This dissertation focuses on three problems in analytic number theory, one of a multiplicative nature, and the latter two additive. The first problem concerns some generalizations of smooth numbers and Bombieri-Vinogradov-type theorems when the moduli are restricted to these numbers. In particular, we show that we can use a preliminary beta sieve to replace the multiple densely divisible numbers used in Polymath 8's \cite{Polymath8Writeup} refinement of Zhang's \cite{Zhang} theorem on bounded gaps between primes. This simplification retains the necessary asymptotic bounds, which allows us to subsequently apply the GPY sieve and preserve the bounds attained by the Polymath project.

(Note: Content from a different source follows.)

Estimates for ideal, clean interfaces

compound & method & remark & work of interfacial separation [J m-2] \\
\hline
Fm-3m LaS(100) on I4/mmm RbAgO(110) & estimated r²SCAN+rVV10 & this method failed a lab check: work of separation & 0.99 \\
Cmc21 ZrGeTe4(010) on F-43m ThNiSn(110) & estimated r²SCAN+rVV10 & - & 1.17 \\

Second, we examine the Jacobi-Faulhaber theorem and its refinements and generalizations. The original formulation of the theorem states that sums of consecutive higher powers can be written as polynomials of sums of consecutive integers and sums of consecutive squares. We generalize this result by considering what necessary and sufficient conditions on a set of exponents imply that polynomials of sums of consecutive powers of those exponents can represent sums of consecutive higher powers. We also inspect generalizations of the Jacobi-Faulhaber theorem for power-sums in arithmetic progressions, classifying the cases for which the full strength of the original theorem hold.
The third problem is a new approach to the asymptotic formula in Waring’s problem. We consider the circle method on weighted exponential sums that serve as modified generating functions in Waring's problem. Our evaluation of the contribution over the major arcs simplifies the methods used for the unweighted counterpart. By generalizing Hua's lemma, we obtain new mean value estimates for weighted exponential sums, which, when combined with our pointwise and recent decoupling results \cite{BDGVin, WooleyVin}, provides bounds that match the current bounds for the number of variables needed to represent all sufficiently large integers as sums of $k$-th powers. We also provide an equidistribution hypothesis that implies that our choice of weights is optimal.